EXERCISE DETAILS |
Use the text on rvalue references to answer these questions.
1. What is the name of the file given for the example?
2. Which value does the constructor marked "rvalue reference in input" assign to other.m_data?
3. What type is m_size declared as in the private section of the class?

SELECTED EXCERPT |
---------------
So we have the concept of rvalue references and we can assign temporary values to it but what's the advantage of this feature ? The below example shows how we can use rvalue references to take advantage of temporary objects when they are no longer needed.

File: usage1.cpp
#include <iostream>

using namespace std ;

class Holder
{
  public:

    Holder(int size)         // Constructor
    {
      cout << "Argument constructor." << size << endl ;
      printf( "%p\n" , this) ;
      m_data = new int[size];
      m_size = size;
    }

    Holder(const Holder& other)
    {
      cout << "Copy constructor." << m_size <<  endl ;
      m_data = new int[other.m_size];  // (1)
      std::copy(other.m_data, other.m_data + other.m_size, m_data);  // (2)
      m_size = other.m_size;
    }

    Holder(Holder&& other)     // <-- rvalue reference in input
    {
      cout << "Move copy constructor." << other.m_size << endl ;
      m_data = other.m_data;   // (1)
      m_size = other.m_size;
      other.m_data = nullptr;  // (2)
      other.m_size = 0;
    }

    Holder& operator=(const Holder& other)
    {
      cout << "assignment operator" << other.m_size << endl ;
      if(this == &other) return *this;  // (1)
      delete[] m_data;  // (2)
      m_data = new int[other.m_size];
      std::copy(other.m_data, other.m_data + other.m_size, m_data);
      m_size = other.m_size;
      return *this;  // (3)
    }

Holder& operator=(Holder&& other)     // <-- rvalue reference in input
{
  cout << "Move assignment operator." << other.m_size <<  endl ;

  if (this == &other)
   return *this;

  if ( m_data != NULL )
   delete[] m_data;         // (1)

  m_data = other.m_data;   // (2)
  m_size = other.m_size;

  other.m_data = nullptr;  // (3)
  other.m_size = 0;

  return *this;
}


    ~Holder()                // Destructor
    {
      cout << "Destructor." << m_size << endl ;
      if ( m_data != NULL )
        delete[] m_data;
    }

  private:
    int*   m_data;
    size_t m_size;
};

Holder createHolder(int size)
{
  return Holder(size);
}

Holder createHolder1(int size)
---------------
EXTRACTED INFORMATION |
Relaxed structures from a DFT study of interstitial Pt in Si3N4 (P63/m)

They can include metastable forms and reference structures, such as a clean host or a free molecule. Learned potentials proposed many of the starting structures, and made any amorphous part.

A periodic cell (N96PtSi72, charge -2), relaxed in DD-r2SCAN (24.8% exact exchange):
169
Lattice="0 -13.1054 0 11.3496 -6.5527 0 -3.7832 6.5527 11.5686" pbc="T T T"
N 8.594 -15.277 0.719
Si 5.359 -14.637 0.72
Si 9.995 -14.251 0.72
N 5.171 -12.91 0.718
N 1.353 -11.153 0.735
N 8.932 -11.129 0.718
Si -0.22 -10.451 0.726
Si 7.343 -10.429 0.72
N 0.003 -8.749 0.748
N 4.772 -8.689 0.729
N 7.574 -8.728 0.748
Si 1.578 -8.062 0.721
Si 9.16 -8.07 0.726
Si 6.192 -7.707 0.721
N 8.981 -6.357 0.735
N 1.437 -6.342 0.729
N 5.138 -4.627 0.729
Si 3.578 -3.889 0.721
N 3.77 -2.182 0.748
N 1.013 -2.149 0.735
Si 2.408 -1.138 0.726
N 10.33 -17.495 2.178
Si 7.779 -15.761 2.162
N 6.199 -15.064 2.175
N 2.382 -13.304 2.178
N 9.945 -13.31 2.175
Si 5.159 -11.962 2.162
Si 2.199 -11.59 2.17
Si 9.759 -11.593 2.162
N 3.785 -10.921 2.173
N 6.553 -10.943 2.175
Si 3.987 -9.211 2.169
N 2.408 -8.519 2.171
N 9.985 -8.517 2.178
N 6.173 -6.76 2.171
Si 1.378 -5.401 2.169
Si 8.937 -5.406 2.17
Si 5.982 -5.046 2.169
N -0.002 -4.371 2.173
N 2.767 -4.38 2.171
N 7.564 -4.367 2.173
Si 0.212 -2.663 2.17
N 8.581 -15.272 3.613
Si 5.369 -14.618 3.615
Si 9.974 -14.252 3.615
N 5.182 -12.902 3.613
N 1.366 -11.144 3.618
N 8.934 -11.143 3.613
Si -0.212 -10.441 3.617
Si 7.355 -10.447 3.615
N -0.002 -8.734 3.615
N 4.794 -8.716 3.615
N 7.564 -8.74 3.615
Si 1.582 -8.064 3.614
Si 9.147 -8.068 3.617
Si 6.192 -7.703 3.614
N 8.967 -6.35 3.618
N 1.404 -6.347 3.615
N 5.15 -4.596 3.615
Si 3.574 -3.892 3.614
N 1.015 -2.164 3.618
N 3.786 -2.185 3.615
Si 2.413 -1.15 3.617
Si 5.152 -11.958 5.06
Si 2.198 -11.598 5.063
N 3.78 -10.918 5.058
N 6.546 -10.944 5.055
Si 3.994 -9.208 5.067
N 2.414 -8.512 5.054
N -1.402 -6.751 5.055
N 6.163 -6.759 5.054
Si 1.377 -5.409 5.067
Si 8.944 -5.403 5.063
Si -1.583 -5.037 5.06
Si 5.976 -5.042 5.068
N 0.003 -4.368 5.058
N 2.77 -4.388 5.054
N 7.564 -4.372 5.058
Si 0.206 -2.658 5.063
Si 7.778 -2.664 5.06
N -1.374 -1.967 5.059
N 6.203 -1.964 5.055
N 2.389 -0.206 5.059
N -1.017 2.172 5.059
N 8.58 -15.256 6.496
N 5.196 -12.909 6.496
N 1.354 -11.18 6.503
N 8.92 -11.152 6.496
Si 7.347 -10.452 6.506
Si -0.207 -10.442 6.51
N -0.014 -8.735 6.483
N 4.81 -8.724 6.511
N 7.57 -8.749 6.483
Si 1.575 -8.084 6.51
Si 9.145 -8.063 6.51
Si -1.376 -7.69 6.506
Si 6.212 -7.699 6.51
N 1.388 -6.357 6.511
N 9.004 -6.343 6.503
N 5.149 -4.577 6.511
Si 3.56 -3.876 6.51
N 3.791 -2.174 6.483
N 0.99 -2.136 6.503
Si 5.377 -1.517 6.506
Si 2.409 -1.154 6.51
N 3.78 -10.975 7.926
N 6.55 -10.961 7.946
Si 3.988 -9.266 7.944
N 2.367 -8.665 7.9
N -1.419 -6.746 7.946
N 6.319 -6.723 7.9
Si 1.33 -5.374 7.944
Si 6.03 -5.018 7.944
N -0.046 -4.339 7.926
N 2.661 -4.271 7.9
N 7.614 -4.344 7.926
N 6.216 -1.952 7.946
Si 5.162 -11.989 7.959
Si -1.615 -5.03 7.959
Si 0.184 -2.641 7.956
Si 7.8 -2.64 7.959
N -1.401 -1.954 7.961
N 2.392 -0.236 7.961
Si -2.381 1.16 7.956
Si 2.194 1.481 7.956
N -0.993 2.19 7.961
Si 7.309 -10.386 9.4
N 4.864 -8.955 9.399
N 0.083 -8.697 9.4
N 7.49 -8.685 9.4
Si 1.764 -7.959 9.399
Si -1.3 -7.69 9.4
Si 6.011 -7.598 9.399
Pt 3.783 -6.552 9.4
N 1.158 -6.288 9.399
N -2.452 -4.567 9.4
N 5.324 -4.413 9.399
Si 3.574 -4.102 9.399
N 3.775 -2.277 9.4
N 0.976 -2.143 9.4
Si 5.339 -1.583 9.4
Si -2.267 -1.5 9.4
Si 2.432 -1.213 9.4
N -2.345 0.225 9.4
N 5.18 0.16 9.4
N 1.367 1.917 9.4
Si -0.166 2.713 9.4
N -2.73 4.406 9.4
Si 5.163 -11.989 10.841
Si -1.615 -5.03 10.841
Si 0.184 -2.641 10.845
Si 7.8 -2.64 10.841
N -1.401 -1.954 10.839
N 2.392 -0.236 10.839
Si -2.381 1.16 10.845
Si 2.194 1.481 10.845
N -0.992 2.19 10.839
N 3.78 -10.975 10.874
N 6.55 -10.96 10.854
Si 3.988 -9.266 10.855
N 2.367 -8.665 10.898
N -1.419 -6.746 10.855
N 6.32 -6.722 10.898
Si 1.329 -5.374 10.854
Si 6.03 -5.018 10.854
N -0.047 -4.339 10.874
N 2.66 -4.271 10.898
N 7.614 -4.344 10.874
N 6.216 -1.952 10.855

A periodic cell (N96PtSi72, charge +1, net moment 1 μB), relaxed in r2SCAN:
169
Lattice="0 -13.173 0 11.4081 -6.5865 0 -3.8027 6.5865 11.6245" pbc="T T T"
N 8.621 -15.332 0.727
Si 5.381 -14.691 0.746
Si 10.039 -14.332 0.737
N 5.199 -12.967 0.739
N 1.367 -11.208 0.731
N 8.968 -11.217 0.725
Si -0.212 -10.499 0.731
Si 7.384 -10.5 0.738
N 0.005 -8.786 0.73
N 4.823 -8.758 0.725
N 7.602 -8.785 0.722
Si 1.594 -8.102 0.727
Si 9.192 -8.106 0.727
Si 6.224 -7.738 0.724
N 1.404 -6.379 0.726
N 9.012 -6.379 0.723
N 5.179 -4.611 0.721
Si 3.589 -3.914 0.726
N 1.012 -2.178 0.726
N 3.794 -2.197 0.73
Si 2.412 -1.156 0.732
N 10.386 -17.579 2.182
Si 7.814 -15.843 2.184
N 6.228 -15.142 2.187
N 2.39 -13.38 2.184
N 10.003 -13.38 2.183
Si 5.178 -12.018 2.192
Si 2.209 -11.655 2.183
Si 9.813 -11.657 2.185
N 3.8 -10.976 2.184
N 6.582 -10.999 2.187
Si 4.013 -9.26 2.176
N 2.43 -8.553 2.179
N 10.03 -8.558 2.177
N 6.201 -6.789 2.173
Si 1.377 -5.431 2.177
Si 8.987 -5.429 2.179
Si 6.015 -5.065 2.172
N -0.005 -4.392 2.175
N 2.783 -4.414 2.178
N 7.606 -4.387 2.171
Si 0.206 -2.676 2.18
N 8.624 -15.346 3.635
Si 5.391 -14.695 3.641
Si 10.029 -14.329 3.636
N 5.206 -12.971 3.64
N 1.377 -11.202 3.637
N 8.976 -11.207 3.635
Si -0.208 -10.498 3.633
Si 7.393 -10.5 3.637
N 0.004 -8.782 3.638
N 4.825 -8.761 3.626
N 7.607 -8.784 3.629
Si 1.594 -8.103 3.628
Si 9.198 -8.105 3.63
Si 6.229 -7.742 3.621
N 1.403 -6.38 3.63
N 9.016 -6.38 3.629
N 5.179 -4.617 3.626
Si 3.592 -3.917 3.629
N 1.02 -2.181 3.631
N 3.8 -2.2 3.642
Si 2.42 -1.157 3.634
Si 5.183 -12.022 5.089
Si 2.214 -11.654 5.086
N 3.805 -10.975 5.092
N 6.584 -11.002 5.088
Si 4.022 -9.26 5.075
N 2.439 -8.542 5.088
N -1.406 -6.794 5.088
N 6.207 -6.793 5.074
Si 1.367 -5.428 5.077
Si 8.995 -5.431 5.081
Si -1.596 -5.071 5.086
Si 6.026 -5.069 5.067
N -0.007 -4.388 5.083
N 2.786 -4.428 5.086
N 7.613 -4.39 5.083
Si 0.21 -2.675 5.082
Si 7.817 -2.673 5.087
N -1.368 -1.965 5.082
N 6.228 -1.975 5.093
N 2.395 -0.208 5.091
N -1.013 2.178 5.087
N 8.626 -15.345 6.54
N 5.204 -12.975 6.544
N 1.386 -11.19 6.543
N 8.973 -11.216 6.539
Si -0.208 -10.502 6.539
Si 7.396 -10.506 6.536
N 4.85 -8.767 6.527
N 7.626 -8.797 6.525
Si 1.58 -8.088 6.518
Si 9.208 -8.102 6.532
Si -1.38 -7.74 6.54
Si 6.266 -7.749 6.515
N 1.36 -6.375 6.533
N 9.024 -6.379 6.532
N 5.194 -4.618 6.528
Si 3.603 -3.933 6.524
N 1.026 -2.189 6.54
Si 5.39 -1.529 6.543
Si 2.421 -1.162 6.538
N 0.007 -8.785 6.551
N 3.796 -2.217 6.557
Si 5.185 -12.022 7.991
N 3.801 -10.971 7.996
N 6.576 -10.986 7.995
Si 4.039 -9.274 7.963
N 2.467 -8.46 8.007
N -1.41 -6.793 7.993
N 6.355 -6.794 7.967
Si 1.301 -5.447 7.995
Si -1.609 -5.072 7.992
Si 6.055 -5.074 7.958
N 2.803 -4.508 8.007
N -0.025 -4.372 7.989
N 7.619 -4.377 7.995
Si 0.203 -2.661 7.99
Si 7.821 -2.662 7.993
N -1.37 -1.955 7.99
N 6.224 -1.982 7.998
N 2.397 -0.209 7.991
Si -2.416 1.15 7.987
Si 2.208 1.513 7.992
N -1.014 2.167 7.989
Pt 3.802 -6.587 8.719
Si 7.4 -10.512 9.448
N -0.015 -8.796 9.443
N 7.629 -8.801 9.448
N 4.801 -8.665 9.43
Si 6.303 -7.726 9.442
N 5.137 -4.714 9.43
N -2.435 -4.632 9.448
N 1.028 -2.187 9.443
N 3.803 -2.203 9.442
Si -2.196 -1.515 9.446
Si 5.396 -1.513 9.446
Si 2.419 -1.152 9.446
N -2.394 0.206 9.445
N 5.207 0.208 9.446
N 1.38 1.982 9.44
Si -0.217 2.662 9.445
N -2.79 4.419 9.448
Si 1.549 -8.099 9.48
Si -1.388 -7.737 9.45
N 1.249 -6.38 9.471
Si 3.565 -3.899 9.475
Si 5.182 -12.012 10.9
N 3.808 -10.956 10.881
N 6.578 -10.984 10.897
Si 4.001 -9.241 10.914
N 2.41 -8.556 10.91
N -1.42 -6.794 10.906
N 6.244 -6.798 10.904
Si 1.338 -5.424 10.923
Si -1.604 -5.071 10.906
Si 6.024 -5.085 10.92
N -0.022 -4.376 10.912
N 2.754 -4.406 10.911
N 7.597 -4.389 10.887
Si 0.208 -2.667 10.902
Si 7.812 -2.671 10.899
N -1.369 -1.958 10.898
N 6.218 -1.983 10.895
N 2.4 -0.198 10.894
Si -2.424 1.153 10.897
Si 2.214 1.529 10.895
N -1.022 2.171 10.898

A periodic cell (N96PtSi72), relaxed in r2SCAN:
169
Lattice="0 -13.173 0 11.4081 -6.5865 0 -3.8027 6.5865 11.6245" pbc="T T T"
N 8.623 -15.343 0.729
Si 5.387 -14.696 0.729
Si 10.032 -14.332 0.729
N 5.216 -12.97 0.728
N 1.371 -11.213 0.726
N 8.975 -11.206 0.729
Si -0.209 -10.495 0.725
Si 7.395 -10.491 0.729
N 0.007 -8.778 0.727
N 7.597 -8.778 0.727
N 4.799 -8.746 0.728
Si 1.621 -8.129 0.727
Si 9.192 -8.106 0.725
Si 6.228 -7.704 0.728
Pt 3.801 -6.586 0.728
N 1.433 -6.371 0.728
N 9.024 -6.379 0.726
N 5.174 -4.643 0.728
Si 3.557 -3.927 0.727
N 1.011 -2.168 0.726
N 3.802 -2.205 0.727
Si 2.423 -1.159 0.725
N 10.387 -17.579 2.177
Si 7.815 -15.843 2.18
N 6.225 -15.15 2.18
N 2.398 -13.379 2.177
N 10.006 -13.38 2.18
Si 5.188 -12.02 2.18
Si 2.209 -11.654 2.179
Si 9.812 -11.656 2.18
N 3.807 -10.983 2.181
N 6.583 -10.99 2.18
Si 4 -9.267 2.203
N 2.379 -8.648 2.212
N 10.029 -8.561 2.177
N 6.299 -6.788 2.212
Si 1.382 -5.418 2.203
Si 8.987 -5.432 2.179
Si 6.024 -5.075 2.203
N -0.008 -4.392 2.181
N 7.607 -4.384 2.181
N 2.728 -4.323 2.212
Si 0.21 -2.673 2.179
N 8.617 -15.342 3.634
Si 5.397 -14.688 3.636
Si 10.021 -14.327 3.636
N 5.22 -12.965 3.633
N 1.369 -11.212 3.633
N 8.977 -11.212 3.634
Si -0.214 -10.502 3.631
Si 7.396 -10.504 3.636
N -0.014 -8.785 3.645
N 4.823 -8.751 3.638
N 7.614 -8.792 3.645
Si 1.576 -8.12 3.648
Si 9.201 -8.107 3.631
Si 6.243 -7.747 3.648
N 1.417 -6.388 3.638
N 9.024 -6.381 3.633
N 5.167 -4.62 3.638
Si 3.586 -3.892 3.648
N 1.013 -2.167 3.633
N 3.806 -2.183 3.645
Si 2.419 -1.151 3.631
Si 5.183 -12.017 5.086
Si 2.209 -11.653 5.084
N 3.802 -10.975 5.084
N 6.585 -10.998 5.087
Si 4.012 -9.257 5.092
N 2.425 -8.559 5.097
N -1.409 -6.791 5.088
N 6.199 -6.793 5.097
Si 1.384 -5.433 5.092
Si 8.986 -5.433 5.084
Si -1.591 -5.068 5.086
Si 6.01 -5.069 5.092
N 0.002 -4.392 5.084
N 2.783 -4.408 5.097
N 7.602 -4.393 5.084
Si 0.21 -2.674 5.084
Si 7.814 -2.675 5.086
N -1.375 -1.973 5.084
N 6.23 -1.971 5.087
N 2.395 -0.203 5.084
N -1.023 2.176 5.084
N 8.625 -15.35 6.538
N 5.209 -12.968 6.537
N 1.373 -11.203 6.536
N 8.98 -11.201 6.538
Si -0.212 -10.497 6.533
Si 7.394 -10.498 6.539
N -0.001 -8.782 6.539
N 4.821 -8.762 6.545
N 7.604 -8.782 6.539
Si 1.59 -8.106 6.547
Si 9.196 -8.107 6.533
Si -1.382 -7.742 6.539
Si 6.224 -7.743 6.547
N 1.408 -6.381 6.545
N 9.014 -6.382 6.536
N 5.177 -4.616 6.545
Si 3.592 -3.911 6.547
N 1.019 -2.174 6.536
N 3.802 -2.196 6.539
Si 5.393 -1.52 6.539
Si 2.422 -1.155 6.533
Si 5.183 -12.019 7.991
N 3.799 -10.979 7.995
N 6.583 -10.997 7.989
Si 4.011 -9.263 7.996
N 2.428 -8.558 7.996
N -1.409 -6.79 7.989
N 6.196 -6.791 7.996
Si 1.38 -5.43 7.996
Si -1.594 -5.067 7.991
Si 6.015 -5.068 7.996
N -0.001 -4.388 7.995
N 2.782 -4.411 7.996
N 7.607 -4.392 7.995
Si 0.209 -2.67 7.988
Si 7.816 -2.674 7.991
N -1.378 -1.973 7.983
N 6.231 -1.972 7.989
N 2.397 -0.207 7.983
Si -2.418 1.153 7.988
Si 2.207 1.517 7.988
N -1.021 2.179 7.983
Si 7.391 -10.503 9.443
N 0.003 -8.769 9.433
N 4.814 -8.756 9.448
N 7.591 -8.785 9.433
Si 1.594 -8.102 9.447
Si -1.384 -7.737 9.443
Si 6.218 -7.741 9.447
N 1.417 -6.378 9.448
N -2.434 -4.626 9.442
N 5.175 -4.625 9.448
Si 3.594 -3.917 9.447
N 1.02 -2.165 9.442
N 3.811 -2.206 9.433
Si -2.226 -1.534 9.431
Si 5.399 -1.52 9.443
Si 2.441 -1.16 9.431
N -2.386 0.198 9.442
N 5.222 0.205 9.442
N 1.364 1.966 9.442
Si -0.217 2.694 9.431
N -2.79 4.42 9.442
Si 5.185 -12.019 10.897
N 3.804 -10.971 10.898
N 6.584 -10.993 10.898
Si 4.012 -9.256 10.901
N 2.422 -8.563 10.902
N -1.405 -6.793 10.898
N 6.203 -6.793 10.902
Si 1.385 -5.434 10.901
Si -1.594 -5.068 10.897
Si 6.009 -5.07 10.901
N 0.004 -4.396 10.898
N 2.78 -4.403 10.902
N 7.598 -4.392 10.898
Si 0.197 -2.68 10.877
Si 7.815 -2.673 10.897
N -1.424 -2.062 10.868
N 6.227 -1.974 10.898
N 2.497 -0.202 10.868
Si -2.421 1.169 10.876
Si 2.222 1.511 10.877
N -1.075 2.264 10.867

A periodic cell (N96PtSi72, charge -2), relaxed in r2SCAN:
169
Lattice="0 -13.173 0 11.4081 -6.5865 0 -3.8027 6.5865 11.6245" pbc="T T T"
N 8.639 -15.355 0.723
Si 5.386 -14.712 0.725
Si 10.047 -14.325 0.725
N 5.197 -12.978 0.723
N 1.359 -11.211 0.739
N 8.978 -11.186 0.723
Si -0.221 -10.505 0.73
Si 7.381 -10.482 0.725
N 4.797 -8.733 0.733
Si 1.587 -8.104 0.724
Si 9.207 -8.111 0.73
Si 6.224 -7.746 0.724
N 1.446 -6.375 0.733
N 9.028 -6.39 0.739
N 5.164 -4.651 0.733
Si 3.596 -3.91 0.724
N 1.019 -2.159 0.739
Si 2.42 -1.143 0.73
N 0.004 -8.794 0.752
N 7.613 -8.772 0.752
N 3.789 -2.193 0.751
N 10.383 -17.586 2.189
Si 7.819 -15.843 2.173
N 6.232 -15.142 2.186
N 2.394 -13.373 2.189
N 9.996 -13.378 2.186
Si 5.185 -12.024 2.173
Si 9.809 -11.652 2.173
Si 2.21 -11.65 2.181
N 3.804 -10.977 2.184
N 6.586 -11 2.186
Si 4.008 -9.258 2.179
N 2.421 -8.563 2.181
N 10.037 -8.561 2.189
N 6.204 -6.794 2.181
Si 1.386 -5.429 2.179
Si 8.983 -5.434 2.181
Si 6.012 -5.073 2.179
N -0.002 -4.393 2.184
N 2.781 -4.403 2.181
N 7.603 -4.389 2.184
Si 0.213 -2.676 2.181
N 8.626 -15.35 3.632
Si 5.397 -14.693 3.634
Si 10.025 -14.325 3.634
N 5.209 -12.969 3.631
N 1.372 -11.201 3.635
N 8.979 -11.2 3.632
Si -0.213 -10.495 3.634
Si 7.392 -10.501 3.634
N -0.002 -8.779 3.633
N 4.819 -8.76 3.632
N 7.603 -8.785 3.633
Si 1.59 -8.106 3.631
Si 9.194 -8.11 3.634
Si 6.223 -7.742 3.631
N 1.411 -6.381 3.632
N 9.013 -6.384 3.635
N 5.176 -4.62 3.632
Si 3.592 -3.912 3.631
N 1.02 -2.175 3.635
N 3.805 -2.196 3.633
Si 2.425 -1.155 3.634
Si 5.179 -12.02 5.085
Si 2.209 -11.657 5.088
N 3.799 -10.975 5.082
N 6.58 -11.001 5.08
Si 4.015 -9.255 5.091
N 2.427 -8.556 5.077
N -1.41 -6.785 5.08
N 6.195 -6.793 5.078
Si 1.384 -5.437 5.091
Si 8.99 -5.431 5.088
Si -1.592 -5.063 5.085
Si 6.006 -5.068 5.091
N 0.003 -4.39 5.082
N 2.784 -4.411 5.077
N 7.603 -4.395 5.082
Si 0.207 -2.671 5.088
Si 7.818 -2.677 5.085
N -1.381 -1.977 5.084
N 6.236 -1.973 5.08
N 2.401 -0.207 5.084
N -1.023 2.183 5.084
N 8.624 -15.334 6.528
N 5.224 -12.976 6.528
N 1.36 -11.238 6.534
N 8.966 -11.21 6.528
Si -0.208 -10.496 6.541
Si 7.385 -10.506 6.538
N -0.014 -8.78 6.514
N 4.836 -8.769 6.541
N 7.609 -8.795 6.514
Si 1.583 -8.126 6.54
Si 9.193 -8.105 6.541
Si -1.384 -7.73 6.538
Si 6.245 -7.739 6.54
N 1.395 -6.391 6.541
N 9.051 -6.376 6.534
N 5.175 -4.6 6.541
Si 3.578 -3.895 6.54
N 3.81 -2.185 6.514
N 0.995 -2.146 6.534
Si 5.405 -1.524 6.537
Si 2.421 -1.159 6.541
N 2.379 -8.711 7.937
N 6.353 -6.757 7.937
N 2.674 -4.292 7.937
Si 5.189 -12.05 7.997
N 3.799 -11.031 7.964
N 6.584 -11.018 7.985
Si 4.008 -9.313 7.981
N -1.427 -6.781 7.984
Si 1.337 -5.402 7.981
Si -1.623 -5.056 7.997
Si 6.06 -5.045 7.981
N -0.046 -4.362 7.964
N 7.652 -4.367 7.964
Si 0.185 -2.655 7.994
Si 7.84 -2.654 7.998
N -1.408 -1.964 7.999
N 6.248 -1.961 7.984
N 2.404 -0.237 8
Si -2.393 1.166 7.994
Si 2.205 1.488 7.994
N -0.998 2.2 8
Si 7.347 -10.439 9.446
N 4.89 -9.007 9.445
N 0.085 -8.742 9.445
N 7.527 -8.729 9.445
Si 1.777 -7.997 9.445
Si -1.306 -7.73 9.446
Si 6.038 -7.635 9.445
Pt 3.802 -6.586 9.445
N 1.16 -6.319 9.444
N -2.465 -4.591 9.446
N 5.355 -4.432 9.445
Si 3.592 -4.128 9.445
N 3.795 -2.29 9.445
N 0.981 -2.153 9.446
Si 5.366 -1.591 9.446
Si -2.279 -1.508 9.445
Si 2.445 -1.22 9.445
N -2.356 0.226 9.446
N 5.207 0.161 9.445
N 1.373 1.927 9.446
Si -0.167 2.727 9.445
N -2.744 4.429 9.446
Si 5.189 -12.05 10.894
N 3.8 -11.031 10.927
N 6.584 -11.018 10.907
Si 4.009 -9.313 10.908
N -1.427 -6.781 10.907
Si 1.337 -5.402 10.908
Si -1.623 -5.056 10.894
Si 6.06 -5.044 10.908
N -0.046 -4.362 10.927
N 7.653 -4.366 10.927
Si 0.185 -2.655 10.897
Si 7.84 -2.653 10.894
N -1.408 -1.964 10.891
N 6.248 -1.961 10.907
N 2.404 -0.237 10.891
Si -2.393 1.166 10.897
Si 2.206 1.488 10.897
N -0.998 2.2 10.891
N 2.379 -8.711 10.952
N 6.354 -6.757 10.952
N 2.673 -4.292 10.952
---------------
ANSWER SECTION |
1. The file is named usage1.cpp.
2. It assigns nullptr to other.m_data.
3. It is declared as size_t.